In robotic manipulation, policies are typically learned via (a) RL in simulation or (b) behavioral cloning (BC) from demonstrations. However, both approaches struggle to generalize: RL policies face a sim-to-real gap, and BC suffers compounding errors that drive trajectories off the expert data. Similar to finetuning of large language models, the aim of this project is to improve the policy by leveraging expert preferences via RLHF [1-3]. As online RL on the real-world system can be expensive and potentially harmful to the system, the goal is to do this fine-tuning offline, relying just on a pre-collected explorative data set from the robotic system.

Milestones

M1 (Weeks 1–2): Literature review; familiarize yourself with the existing code.
M2 (Weeks 2–8): Implement the RLHF algorithm in simulation to test performance.
M3 (Weeks 8–13): Validation on the real-world system.
M4 (Weeks 14–16): Writing and evaluation of results.

Requirements

We look for motivated students with a strong background in machine learning and coding. We do have concrete ideas on how to tackle the above challenges, but we are always open to different suggestions.
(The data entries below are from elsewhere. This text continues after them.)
O 11.756 2.406 12.64
O 6.769 5.403 12.729
Ga 4.914 5.539 12.739
O 8.534 8.827 12.699
In 1.32 9.669 12.807
Zn 11.572 10.435 12.812
O 5.521 13.123 12.812
In 2.359 3.44 13.021
O 1.561 7.543 12.987

A periodic cell (Ga36HIn24O102Zn12, charge -1), relaxed in HSE06:
175
Lattice="13.1329 0 0 0 13.1329 0 0 0 13.1329" pbc="T T T"
O 3.934 2.111 0.245
O 9.574 3.675 0.431
Ga 5.036 9.314 0.352
Ga 9.991 1.857 0.465
Ga 3.95 12.287 0.544
O 0.497 0.028 0.606
In 7.452 3.661 0.578
In 7.519 7.147 0.567
O 12.563 9.131 0.564
O 10.292 11.503 0.646
Ga 12.821 1.619 0.806
Ga 7.091 0.005 0.868
O 11.813 5.332 0.937
O 3.649 5.162 0.976
In 8.279 10.296 1.015
In 12.597 7.248 1.146
O 8.225 1.463 1.192
Zn 2.727 6.837 1.195
O 6.564 8.873 1.336
O 2.031 10.662 1.396
O 4.839 10.94 1.359
O 0.875 2.897 1.51
O 11.196 0.966 1.647
O 9.296 6.68 1.568
O 3.831 8.415 1.672
Ga 10.008 4.952 1.785
O 5.844 3.204 1.9
O 3.294 0.105 1.967
Ga 4.411 1.676 1.977
O 7.468 11.818 2.107
Ga 11.059 12.239 2.148
O 1.016 6.3 2.213
O 6.174 6.341 2.169
O 5.922 0.659 2.447
Zn 12.991 4.558 2.429
In 1.317 12.39 2.43
O 8.298 4.255 2.572
Ga 2.918 9.716 2.681
O 9.322 9.791 2.744
In 4.588 4.711 2.79
O 12.535 11.295 2.768
Zn 5.403 7.985 2.912
Zn 9.857 7.992 3.003
O 3.474 2.814 3.107
In 7.246 2.239 3.207
O 11.866 8.014 3.221
In 5.635 11.717 3.217
Ga 1.675 2.473 3.321
O 11.084 4.821 3.33
O 1.45 8.849 3.511
O 9.881 12.403 3.583
O 0.868 0.901 3.667
In 7.536 5.846 3.719
Ga 12.816 9.662 3.742
O 3.393 6.323 3.822
Ga 1.68 7.011 3.805
O 4.145 10.261 3.892
O 0.9 3.958 3.975
Ga 8.819 10.87 4.133
O 8.883 2.09 4.356
O 8.824 7.259 4.44
O 5.785 4.921 4.454
Zn 11.872 6.495 4.508
O 6.988 10.653 4.538
O 1.892 11.779 4.469
Ga 10.081 0.78 4.606
O 5.714 7.874 4.82
O 11.434 2.076 4.897
O 4.756 12.612 4.926
O 6.115 2.391 5.022
In 10.195 3.783 4.978
O 0.605 6.425 5.131
Ga 1.392 0.182 5.438
Ga 3.459 11.361 5.408
O 8.32 4.703 5.514
O 12.607 10.06 5.475
Ga 1.088 4.711 5.622
In 4.557 6.19 5.62
Ga 5.981 9.509 5.612
In 4.523 1.34 5.658
O 2.496 1.692 5.712
O 9.687 10.544 5.727
Ga 6.737 3.824 6.034
O 11.097 5.558 5.973
Zn 9.321 6.387 6.1
O 10.376 0.1 6.292
In 11.552 11.528 6.32
O 4.382 10.074 6.448
O 13.052 0.257 6.546
O 2.74 4.577 6.454
Ga 11.546 1.63 6.699
Zn 8.84 9.256 6.717
O 0.18 3.606 6.832
O 5.714 5.049 6.977
O 2.598 12.25 6.957
O 3.503 7.194 7.068
O 10.443 3.302 7.19
O 6.972 9.366 7.176
Zn 1.926 2.729 7.272
O 7.442 2.633 7.464
O 9.367 7.667 7.472
Ga 3.65 8.905 7.613
O 4.785 1.266 7.727
In 12.002 4.853 7.852
O 0.574 6.268 8.009
O 1.9 9.241 8.065
Zn 1.441 11.1 8.052
Ga 8.948 3.387 8.243
In 2.626 5.67 8.274
O 12.603 11.485 8.322
O 11.581 1.295 8.473
Ga 13.031 0.201 8.645
O 8.335 5.075 8.638
O 1.453 1.361 8.737
Ga 6.232 1.867 8.679
Ga 0.806 7.936 8.727
In 3.416 0.181 8.878
In 6.274 5.494 8.884
Ga 6.6 8.973 8.923
Ga 9.051 6.741 9.008
O 10.897 6.013 9.107
O 4.75 8.918 9.115
O 2.483 3.741 9.226
O 7.192 7.303 9.409
O 5.852 3.518 9.489
O 12.493 8.71 9.513
O 4.336 5.886 9.596
O 4.724 11.888 9.801
O 2.045 11.973 9.784
O 7.012 0.657 9.914
O 9.283 2.603 9.876
O 12.597 3.517 9.958
O 7.55 10.13 10.046
Ga 1.116 2.718 10.07
Ga 4.133 3.615 10.095
O 1.933 7.023 10.065
Zn 12.205 10.636 10.05
Ga 11.462 7.355 10.203
O 4.186 1.705 10.427
O 9.715 7.876 10.378
O 12.56 0.249 10.519
In 11.236 1.913 10.457
In 3.884 7.789 10.643
Ga 3.479 10.983 10.839
Ga 8.092 1.72 10.95
Ga 8.956 9.396 11.021
In 6.386 11.719 10.999
O 10.373 10.639 11.086
O 2.621 9.409 11.189
H 10.376 4.642 11.282
Ga 1.073 6.465 11.59
O 12.38 6.739 11.64
O 1.503 1.966 11.684
O 0.032 10.95 11.743
In 1.057 12.921 11.695
O 3.994 4.281 11.777
O 9.605 1.012 11.876
O 5.095 10.191 11.865
Ga 5.083 1.65 12.015
In 11.915 4.545 12.045
Zn 9.671 12.228 12.012
O 6.812 2.429 12.083
O 0.974 4.734 12.141
O 2.892 12.081 12.246
O 4.78 7.379 12.441
O 7.807 11.926 12.531
O 11.756 2.405 12.644
Ga 4.917 5.548 12.737
O 8.537 8.833 12.71
O 5.524 0.004 12.823
O 6.768 5.412 12.756
In 1.308 9.667 12.808
Zn 11.566 10.43 12.808
In 2.369 3.434 13.003
O 1.545 7.542 12.987

A periodic cell (Ga36HIn24O102Zn12, charge +1), relaxed in r2SCAN:
175
Lattice="13.1329 0 0 0 13.1329 0 0 0 13.1329" pbc="T T T"
O 3.855 1.967 0.292
O 9.587 3.754 0.303
Ga 5.03 9.34 0.341
Ga 9.977 1.894 0.43
In 7.461 3.679 0.535
In 7.525 7.18 0.516
O 12.509 9.092 0.465
Ga 3.954 12.336 0.519
O 0.454 0.042 0.618
O 10.286 11.547 0.622
Ga 7.094 0.026 0.83
Ga 12.829 1.662 0.831
O 11.816 5.343 0.866
O 3.649 5.152 0.968
In 8.291 10.331 0.997
Zn 2.753 6.845 1.15
O 8.236 1.502 1.202
In 12.643 7.259 1.2
O 6.571 8.897 1.322
O 4.86 10.97 1.303
O 0.795 3.019 1.407
O 2.012 10.652 1.394
O 11.178 1.025 1.632
Ga 10.082 4.931 1.739
O 9.204 6.599 1.689
O 3.844 8.415 1.661
O 5.83 3.253 1.84
O 3.325 0.038 2.043
Ga 4.373 1.647 2.025
O 6.195 6.334 2.13
O 7.488 11.861 2.098
Ga 11.082 12.277 2.113
O 1.05 6.252 2.222
O 5.927 0.685 2.424
In 1.315 12.403 2.42
Zn 13.075 4.497 2.461
O 8.417 4.074 2.652
Ga 2.912 9.709 2.672
O 9.329 9.798 2.73
In 4.606 4.739 2.8
O 12.536 11.306 2.754
Zn 5.464 8.02 2.871
Zn 9.869 8.015 3.02
In 7.217 2.263 3.153
O 3.529 2.803 3.201
O 11.878 8.05 3.206
In 5.625 11.738 3.18
O 11.168 4.861 3.295
O 1.453 8.825 3.5
In 7.645 5.844 3.607
O 9.903 12.415 3.559
O 0.84 0.883 3.7
Ga 1.829 2.397 3.81
Ga 1.708 6.988 3.811
Ga 12.848 9.701 3.752
O 3.421 6.305 3.852
O 4.162 10.259 3.866
O 0.926 3.93 4.059
Ga 8.812 10.886 4.108
O 5.872 4.984 4.439
O 1.858 11.693 4.446
Zn 11.885 6.618 4.538
O 8.848 7.281 4.468
O 6.989 10.714 4.531
Ga 10.132 0.69 4.674
O 8.564 1.683 4.672
O 11.296 2.127 4.815
O 5.761 7.946 4.776
O 4.724 12.631 4.898
O 6.097 2.444 4.992
In 10.274 3.93 4.989
O 0.609 6.453 5.153
Ga 3.456 11.34 5.369
Ga 1.381 0.071 5.464
H 8.06 1.649 5.507
O 8.356 4.694 5.474
O 12.62 10.048 5.497
In 4.511 1.362 5.629
O 2.438 1.721 5.609
In 4.655 6.321 5.59
Ga 6.001 9.568 5.609
Ga 0.989 4.737 5.695
O 9.674 10.573 5.716
Ga 6.695 3.92 5.98
O 11.109 5.663 5.988
Zn 9.266 6.419 6.142
O 10.456 0.139 6.368
O 4.379 10.09 6.446
In 11.54 11.505 6.353
O 13.071 0.347 6.563
O 2.592 4.459 6.569
Ga 11.662 1.778 6.67
Zn 8.869 9.255 6.705
O 0.005 3.516 6.811
O 2.555 12.294 6.898
O 5.66 5.085 6.975
O 3.481 7.175 7.058
O 10.416 3.358 7.154
O 6.995 9.349 7.16
Zn 1.846 2.709 7.282
O 7.454 2.615 7.363
O 9.438 7.698 7.514
Ga 3.626 8.904 7.59
O 4.745 1.308 7.693
In 11.937 4.893 7.883
O 0.514 6.251 8.015
O 1.868 9.26 8.011
Zn 1.444 11.128 8.045
Ga 8.916 3.417 8.208
In 2.62 5.669 8.304
O 12.598 11.503 8.314
O 11.638 1.432 8.46
O 8.296 5.123 8.501
Ga 13.015 0.233 8.635
Ga 6.23 1.878 8.617
Ga 0.783 7.952 8.69
O 1.434 1.428 8.758
In 3.414 0.244 8.929
In 6.253 5.52 8.891
Ga 6.602 9.001 8.914
Ga 9.017 6.761 9.027
O 4.748 8.905 9.076
O 10.799 5.904 9.243
O 2.455 3.797 9.335
O 5.875 3.515 9.442
O 7.183 7.324 9.434
O 12.486 8.691 9.552
O 4.329 5.826 9.683
O 7.028 0.673 9.839
O 4.707 11.889 9.776
O 2.022 12.007 9.763
O 9.268 2.722 9.889
O 1.962 7.073 10
O 7.547 10.151 10.041
Zn 12.198 10.654 10.044
Ga 1.118 2.763 10.137
O 12.542 3.578 10.126
Ga 4.157 3.655 10.098
Ga 11.448 7.327 10.207
O 4.169 1.719 10.416
In 11.191 1.88 10.446
O 9.712 7.873 10.409
O 12.515 0.229 10.501
In 3.918 7.84 10.659
Ga 3.455 10.994 10.82
Ga 8.063 1.754 10.899
Ga 8.957 9.418 11.01
In 6.368 11.749 10.99
O 10.368 10.666 11.057
O 2.58 9.421 11.151
Ga 1.125 6.517 11.535
O 12.392 6.53 11.55
O 1.449 1.974 11.739
O 0.011 10.978 11.735
In 1.026 12.938 11.703
O 9.581 1.039 11.843
O 5.08 10.137 11.809
O 4.23 4.057 11.875
Ga 5.048 1.736 12.029
Zn 9.673 12.254 11.971
O 6.814 2.425 12.076
In 12.253 4.438 12.131
O 1.222 4.773 12.059
O 2.871 12.08 12.243
O 4.765 7.34 12.459
O 7.814 11.944 12.514
O 11.724 2.435 12.611
O 6.822 5.434 12.702
Ga 4.958 5.513 12.734
O 8.585 8.839 12.715
O 5.527 0.03 12.777
In 1.29 9.693 12.797
Zn 11.538 10.449 12.79
O 1.515 7.553 12.986
In 2.415 3.418 13.099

If you are interested, please send an email containing 1. one paragraph on your background and fit for the project, 2. your BS and MS transcripts to [email protected], [email protected], and [email protected].

References:

[1] Christiano, Paul F., et al. “Deep reinforcement learning from human preferences.” Advances in neural information processing systems 30 (2017).

[2] Cen, Shicong, et al. “Value-Incentivized Preference Optimization: A Unified Approach to Online and Offline RLHF.” CoRR (2024).

[3] Schlaginhaufen, Andreas, Reda Ouhamma, and Maryam Kamgarpour. “Efficient Preference-Based Reinforcement Learning: Randomized Exploration Meets Experimental Design.” arXiv preprint arXiv:2506.09508 (2025).